Task instructions:
a - Using the festival projects text, explain in one to three sentences how SANDWITCH will serve as the main DVD distribution arm for loaf-i productions.
b - Check each statement against the festival projects text, answering yes if it agrees or no if it does not, and quote the deciding words: (i) CPS1: A Space Colony takes up only half of the gallery. (ii) Four people can ride the space flight simulator at the same time. (iii) Reuben Kincaid has been advising and managing artists, musicians and writers for twenty years.

Given text:
▼
Projects
Featured installations projects and works at this year's festival
are described below. The Convergence of the Movement for a Democratic Society
program is listed in the right hand column in YELLOW

CPS1: A Space Colony
CPS1: A Space Colony is a group exhibition using the entire 5,000 sq
ft gallery and display windows of the Co-Prosperity Sphere. The mostly
black lighted
show contains works, murals and sculptures by:
Juan Angel Chavez
Michael
T. Rea
Thunder Horse
Terry Plumming
Ed Marszewski
Rachael Marszewski
Nicholas Camargo
Bill Mackey
Michelle Faust
Sarah Kenney
Vlado Ketch
Jennifer Lorraine
Cayetano Ferrer
Nat Ward
Party Planet by Thunderhorse
A space flight simulator taking riders beyond the reaches of our solar system
on a mind melting journey. Up to four strong and willing space cadets can ride
together as the party animal, Cpt. Skvm, pilots his space ship Thunder-1 on
a sick and gnarly tour of the cosmos.
Shut the hatch, check your power levels, and lock in coordinates for Party
Planet.

Reuben Kincaid Artist Management Showroom
Reuben Kincaid has been advising and managing artists, musicians and writers
for the past decade. He has finally opened up a secret showroom tucked
away in the heart of the Co-Prosperity Sphere. This mini-group show features
work
by Reuben's roster of clients including:
Seripop
Paper Rad
Dungeon
Majesty
Jennifer Juniper Stratford
Michael T. Rea
Rachael Marszewski
Aron Gent
Rand Sevilla
Marie Harten
Jackie Kilmer
SANDWITCH
A new media-zine that will serve as the main DVD distribution arm for loaf-i
productions. Every few months, a new DVD, or set of DVDs will be
available on loaf-i.com . These DVDs will almost always be a part of the
SANDWITCH
zine. Experimental videos, documentaries, music videos, animations
and feature films are just a few examples of the kind of work that each
SANDWITCH DVD might contain. The Lost Media Archive, a depository for
strange and forgotten media works, will also produce DVDs of truly
unusual archival
and "found" footage for some issues of SANDWITCH. In
addition to video, SANDWITCH issues will commonly contain CDs that
bear the
works of
loaf-i bands and other forward-thinking musicians. All this, and
an occasional written article will serve as the meat, tomato, lettuce
and pickles on
the best new media-zine named after a food that anyone ever consumed.
▲
Dataset entries:
▼
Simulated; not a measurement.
{"formula": "Sr3PuN4", "space_group": "Fmm2", "property": "band gap", "method": {"name": "HSE06, without phonons or spin–orbit coupling", "program": "dft", "known_error": "We have no test on such magnets, and in our tests on four magnetic dioxides of actinides HSE06 missed the measured gap by 0.3 eV on average."}, "notes": ["The least direct gap is taken within one spin.", "Spin–orbit coupling, which is left out, splits the 5f bands of plutonium, and may change this gap markedly.", "HSE06 with spin–orbit coupling isn't set up here for magnets.", "Coordinates of k are in the reciprocal axes of the conventional cell.", "The remaining notes are on the crystal's structure and ground state.", "A partly filled 5f shell has several states in r²SCAN, and a calculation can end in one that is up to 0.1 eV per atom above the lowest, with another gap and another ranking of the magnetic orders.", "r²SCAN puts the filled 5f levels of plutonium too high and the empty ones too low, so the real gap may be much wider than r²SCAN's.", "r²SCAN can choose the wrong magnetic order, or give one to a crystal that really has none."], "caution": "The crystal's structure or ground state is in some doubt; see the notes after the results.", "values": {"band_gap_eV": 1.19, "gap_type": "indirect", "valence_top_at": "zone-boundary point k = (0, 1, 0)", "conduction_bottom_at": "zone-boundary point k = (0, 0, 1)", "least_direct_gap_eV": 1.48, "least_direct_gap_at": "zone-boundary point k = (0, 0, 1)", "band_gap_with_spin_orbit_eV": null}, "structure": {"cell": {"a": 7.369, "b": 10.206, "c": 7.447}, "sites": [["Sr", "4a", 0, 0, 0], ["Sr", "8b", 0.25, 0.25, 0.2448], ["Pu", "4a", 0, 0, 0.481], ["N", "8c", 0, 0.1927, 0.4957], ["N", "8d", 0.2216, 0, 0.2856]], "relaxed_in": "r²SCAN", "starting_structure": "a calculated one, made by putting other elements into a structure from the Materials Project or the Crystallography Open Database and relaxing it with the learned potential PET-OMat"}, "ground_state": {"method": "r²SCAN", "program": "dft", "energy_above_hull_meV_per_atom": 3, "band_gap_eV": 0.12, "band_gap_with_spin_orbit_eV": 0.0, "magnetic_order": "ferromagnetic"}, "notes_on_the_results": {"notes": ["Both edges belong to the majority spin.", "The remaining notes are on the crystal's structure and ground state.", "The ground state's moments on plutonium are the spins alone, without the orbital moments that spin–orbit coupling brings. The real moments on plutonium, and their order, may be quite different, or they may vanish."]}, "run_times": {"this_property": ["HSE06 single point with band energies (8 atoms, 4×4×4 k-mesh, bands at 1 k-point, spin-polarised): 63 s on 16 vCPUs (AMD EPYC).", "PBEsol+U single point, 3 runs (8 atoms, 16 k-points, spin-polarised): 6 to 15 s each on 4 vCPUs (Intel Xeon), summing to 29 s.", "PBEsol+U search for the lowest filling of the orbitals (8 atoms, 16 k-points, spin-polarised, light settings): 13 s on 4 vCPUs (Intel Xeon).", "HSE06 single point (8 atoms, 4×4×4 k-mesh, spin-polarised): 78 s on 16 vCPUs (Intel Xeon).", "Together these used 40 vCPU-minutes."]}}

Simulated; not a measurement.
{"formula": "Ru4InSb12", "space_group": "Im-3", "property": "electric field gradients and quadrupole couplings", "method": {"name": "r²SCAN", "program": "dft", "known_error": "In our tests on 74 crystals, 83 quadrupole couplings of various elements lay typically 10% from the measured ones, and within 25% four times in five, though small ones can be far off."}, "notes": ["The gradients are for atoms at rest. Vzz is the tensor's principal value of largest size. A coupling is the size of eQVzz/h, for the isotope's tabulated quadrupole moment Q (Stone, IAEA, INDC(NDS)-0833, 2021).", "Spin–orbit coupling is left out, which can move the gradients at and beside In and Sb. In our tests it moved some heavy elements' by next to nothing, and Bi's in Bi₂Se₃ by over half."], "caution": "Some of these results are doubtful; see the notes after them.", "structure": {"cell": {"a": 9.362}, "sites": [["Ru", "8c", 0.25, 0.25, 0.25], ["In", "2a", 0, 0, 0], ["Sb", "24g", 0, 0.1573, 0.3408]], "relaxed_in": "r²SCAN", "starting_structure": "a calculated one from the Alexandria database"}, "values": {"sites": {"Ru": {"Vzz_1e21_V_per_m2": 5.24, "asymmetry": 0.0, "isotope": "101Ru", "quadrupole_coupling_size_MHz": 58.2, "highest_NQR_line_MHz": 17.5}, "In": {"Vzz_1e21_V_per_m2": 0.0}, "Sb": {"Vzz_1e21_V_per_m2": -20.2, "asymmetry": 0.46, "Vzz_axis": "along ⟨100⟩", "isotope": "121Sb", "quadrupole_coupling_size_MHz": 265, "highest_NQR_line_MHz": 76.6}}}, "ground_state": {"method": "r²SCAN", "program": "dft", "energy_above_hull_meV_per_atom": 71, "magnetic_order": "none"}, "notes_on_the_results": {"notes": ["By Löwdin's projections, Sb's p orbital along the axis of Vzz holds 1.17 electrons, and the two across it 1.02 each on average. These counts move charge from anions to cations, so they compare only between sites with like neighbours, and to about 0.03 electron. In our tests an imbalance of under 0.2 electron followed the gradient poorly.", "At Ru, a coarser mesh of k-points may change the gradient by up to a quarter, or by 0.04 × 10²¹ V/m² where it is small."]}, "run_times": {"this_property": ["r²SCAN single point with electric field gradients (17 atoms, 8×8×8 k-mesh): 15 s on 16 vCPUs (Intel Xeon).", "r²SCAN single point with electric field gradients (17 atoms, 6×6×6 k-mesh): 26 s on 4 vCPUs (Intel Xeon).", "r²SCAN single point (17 atoms, 6×6×6 k-mesh): 98 s on 4 vCPUs (Intel Xeon).", "Together these used 12 vCPU-minutes."]}}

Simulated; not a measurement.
{"formula": "Ba2MgAs2", "space_group": "Cmc2_1", "property": "large polarons", "method": {"name": "r²SCAN+rVV10, by Fröhlich's model and Feynman's solution of it, from the band masses, the Born charges and the vibrations at Γ, with the response to a field in r²SCAN", "program": "dft", "known_error": "In our tests on six simple semiconductors and halides, the electrons' coupling lay within 20% of the value that follows from measurements in five (listed by Devreese, arXiv:cond-mat/0004497) and was half of it in CuCl (whose measured phonon we took from memory), and holes, edges of d or f bands and compounds of Pb, Bi or Po weren't tested."}, "notes": ["Spin–orbit coupling is left out. Where an edge is made of the levels of As, other than s levels, it can change that carrier's mass severalfold, and the other values change with the mass.", "Masses are in electron masses, at the polar phonons' energy from each band edge, and α is the Fröhlich coupling. The model leaves out short-range forces, which can trap a carrier whatever its α.", "Here k is in the reciprocal vectors of the cell that is given.", "The remaining notes are on the crystal's structure and ground state.", "The gap in r²SCAN+rVV10 is typically 20 to 30% too narrow, by our tests."], "caution": "Some of these results are doubtful; see the notes after them.", "structure": {"cell": {"a": 4.58, "b": 17.3, "c": 8.138}, "sites": [["Ba", "4a", 0, 0.0422, 0], ["Ba", "4a", 0, 0.2037, 0.3275], ["Mg", "4a", 0, 0.4072, 0.1411], ["As", "4a", 0, 0.168, 0.7135], ["As", "4a", 0, 0.4437, 0.8031]], "relaxed_in": "r²SCAN+rVV10", "starting_structure": "a calculated one from the Open Quantum Materials Database"}, "values": {"electron_frohlich_coupling": 1.03, "electron_polaron_binding_meV": 24, "electron_polaron_mass_m_e": 0.53, "hole_frohlich_coupling": 1.14, "hole_polaron_binding_meV": 26, "hole_polaron_mass_m_e": 0.64, "mean_longitudinal_polar_phonon_meV": 23}, "ground_state": {"method": "r²SCAN+rVV10", "program": "dft", "energy_above_hull_meV_per_atom": 0, "magnetic_order": "none"}, "notes_on_the_results": {"notes": ["ε∞ is 8.02 and ε₀ is 15.4, and 1/ε∞ − 1/ε₀, as a mean over directions, is 0.0597. The longitudinal polar modes that screen most lie between 17 and 33 meV.", "Electrons, at the zone-boundary point k = (0, 1, 0): the conductivity mass is 0.43, and α uses ⟨√m⟩² = 0.48. Summed over the polar modes, α is 1.03, and with a mean phonon of 23 meV the length √(ħ/2mω) is 18.7 Å. The polaron is bound by 23.7 meV, and its mass is 0.53. With the band's anisotropy, the coupling is taken to add to the polaron's mass as α = 1.18 would in a round band. By direction and band, the masses run from about 0.23 to 0.90 or more, so one mass stands for them only roughly.", "Holes, at Γ: the conductivity mass is 0.49, and α uses ⟨√m⟩² = 0.59. Summed over the polar modes, α is 1.14, and with a mean phonon of 23 meV the length √(ħ/2mω) is 16.9 Å. The polaron is bound by 26.2 meV, and its mass is 0.64. With the band's anisotropy, the coupling is taken to add to the polaron's mass as α = 1.41 would in a round band. By direction and band, the masses run from about 0.22 to 1.2 or more, so one mass stands for them only roughly.", "With so narrow a calculated gap, ε∞ and a light band's mass can be far off, and the polarons' values with them."]}, "run_times": {"this_property": ["r²SCAN+rVV10 finite-difference Γ-point phonons with their ground state (10 atoms, 80 k-points): 72 s on 16 vCPUs (AMD EPYC).", "r²SCAN DFPT permittivity and Born charges with their ground state (10 atoms, 80 k-points, further k-points of its own for the field's response): 56 s on 16 vCPUs (AMD EPYC).", "r²SCAN+rVV10 single point with band energies, 2 runs (10 atoms, 36 k-points, bands at 56 k-points): 9 to 12 s each on 16 vCPUs (AMD EPYC).", "Together these used 40 vCPU-minutes."]}}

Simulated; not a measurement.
{"formula": "AlO(OH)", "space_group": "Pnma", "property": "the elastic constants, and the bulk, shear and Young's moduli, in a hybrid", "method": {"name": "small strains in a hybrid, starting from the crystal as relaxed in PBE0", "program": "dft", "run_in": "PBE0", "as_run": ["The DFT code strained the relaxed crystal in PBE0. Its stresses are corrected for a coarse k-mesh by runs of r²SCAN."], "in_general": "The crystal is strained slightly along each independent direction, in the hybrid that relaxed it and its own magnetic order. Each cell's atoms are relaxed on a coarse k-mesh, and r²SCAN's change of stress on a fine one corrects for that, except in a magnetic or correlated insulator, or where a strain nearly closes r²SCAN's gap. The moduli are Hill's means at 0 K. The DFT code relaxes the crystal and each strained cell's atoms, and gives the stresses. Our own scripts combine them and fit the constants."}, "notes": ["The DFT code strained the relaxed crystal in PBE0. Its stresses are corrected for a coarse k-mesh by runs of r²SCAN."], "values": {"bulk_modulus_in_GPa": 155, "shear_modulus_in_GPa": 120, "Young's_modulus_in_GPa": 287}, "structure": {"cell": {"a": 9.406, "b": 2.839, "c": 4.403}, "sites": [["Al", "4c", 0.1446, 0.25, 0.0475], ["O", "4c", 0.3017, 0.25, 0.7912], ["O", "4c", 0.4456, 0.25, 0.3049], ["H", "4c", 0.4109, 0.25, 0.0927]], "relaxed_in": "PBE0", "starting_structure": "a measured one from the Crystallography Open Database"}, "notes_on_the_results": {"notes": ["Elastic constants in GPa (atoms relaxed under strains of about 1%, x along a and y in the plane of a and b): C₁₁ = 337, C₁₂ = 97.4, C₁₃ = 70.7, C₂₂ = 401, C₂₃ = 47.7, C₃₃ = 257, C₄₄ = 99.1, C₅₅ = 120, C₆₆ = 130.", "A polycrystal, by Hill's mean: bulk modulus 155 GPa, shear modulus 120 GPa, Young's modulus 287 GPa, Poisson's ratio 0.19.", "Held at PBE0's lattice and not its own, and with its atoms relaxed, r²SCAN gives a bulk modulus of 156 GPa and a shear modulus of 122 GPa."]}, "run_times": {"this_calculation": ["r²SCAN relaxation in a fixed cell for the elastic constants, 7 runs (16 atoms, 160 k-points): from 7 s (6 steps) to 15 s (7 steps) on 16 vCPUs, summing to 72 s.", "PBE0 relaxation in a fixed cell for the elastic constants, 6 runs (16 atoms, 24 k-points): from 6 s to 12 s (both of those: 3 steps) on 16 vCPUs, summing to 52 s.", "r²SCAN single point for the elastic constants, 12 runs (16 atoms): from 3 s (24 k-points) to 6 s (160 k-points) on 4 vCPUs (AMD EPYC), summing to 58 s.", "Together these used 37 vCPU-minutes."]}}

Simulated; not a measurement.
{"formula": "YScO3", "space_group": "Pnma", "property": "orbital make-up of the electronic states", "method": {"name": "r²SCAN, with Löwdin's projections of the states", "program": "our DFT code", "known_error": "In our tests on 61 crystals, our DFT code and VASP agreed within 0.05 eV on a centre and 1 point on a share nine times in ten, but another choice of orbitals often changes a share by 10 to 60% of itself, and typically moves a centre by 0.1 eV, or by 0.3 for an early metal's d and 0.7 for a metal's p."}, "notes": ["Our DFT code projects the states on free atoms' orbitals, made orthogonal by Löwdin's method, and our own script averages over energy, so counts and shares are approximate.", "A shell's centre is the mean energy of the middle 80% of its filled states, over all its element's atoms, and its marks are the means around their 10% and 90% points. Its count includes its share of the bonds, so a formally empty shell has one too.", "What a shell has below the lowest energy that is counted, as in the 2s bands of N, O and F, is left out, so its count can be short.", "Energies are from the valence-band top, and states are counted down to −12 eV. A shell may have gaps between its marks, so its centre is a mean and needn't be a level. Weight in a distant band can pull a mark far out, and the centre too.", "The shares of the highest filled and the lowest empty state are means over any states that are degenerate with them. Those within 0.3 eV can differ, since a flatter band nearby can outweigh that state.", "The rest of the states lies in shells that aren't named, such as most elements' outer s, or in no orbital, as between the atoms. Most metals' empty p shells aren't projected on, so their neighbours' counts and shares take in part of that weight.", "The d shells of Y and Sc are wide enough to take in part of the neighbours' states, so their weight in the filled states can be too high.", "The remaining notes are on the crystal's structure and ground state.", "The gap in r²SCAN is typically 20 to 30% too narrow, by our tests."], "structure": {"cell": {"a": 5.712, "b": 7.912, "c": 5.42}, "sites": [["Y", "4c", 0.0631, 0.25, 0.4801], ["Sc", "4a", 0, 0, 0], ["O", "4c", 0.4433, 0.25, 0.6294], ["O", "8d", 0.194, 0.5678, 0.6912]], "relaxed_in": "r²SCAN", "starting_structure": "a calculated one from the Materials Project"}, "values": {"filled_shells": {"Y 4d": {"electrons_per_atom": 1.2, "centre_eV": -2.23, "lower_mark_eV": -3.3, "upper_mark_eV": -0.9}, "Sc 3d": {"electrons_per_atom": 1.2, "centre_eV": -2.28, "lower_mark_eV": -3.3, "upper_mark_eV": -1.0}, "O 2p": {"electrons_per_atom": 5.0, "centre_eV": -1.66, "lower_mark_eV": -3.1, "upper_mark_eV": -0.5}}, "shares_within_0.3_eV_of_the_valence_band_top_percent": {"O 2p": 95, "Sc 3d": 1, "Y 4d": 1, "the rest": 2}, "shares_within_0.3_eV_of_the_conduction_band_bottom_percent": {"Sc 3d": 70, "Y 4d": 20, "O 2p": 7, "the rest": 2}, "shares_of_the_highest_filled_state_percent": {"O 2p": 97, "Y 4d": 1, "the rest": 2}, "shares_of_the_lowest_empty_state_percent": {"Sc 3d": 85, "Y 4d": 8, "O 2p": 6, "the rest": 1}}, "ground_state": {"method": "r²SCAN", "program": "our DFT code", "energy_above_hull_meV_per_atom": 15, "magnetic_order": "none"}, "run_times": {"this_property": ["Our DFT code, r²SCAN single point with density of states (20 atoms, 100 k-points, 700-point k-mesh for the density of states): 25 s on 16 vCPUs (AMD EPYC)."]}}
▲
Solutions to the exercise:
a - Every few months, a new DVD or set of DVDs will be available on loaf-i.com. These DVDs will almost always be part of the SANDWITCH zine.

b -
(i) No: "using the entire 5,000 sq ft gallery and display windows of the Co-Prosperity Sphere".
(ii) Yes: "Up to four strong and willing space cadets can ride together".
(iii) No: "for the past decade".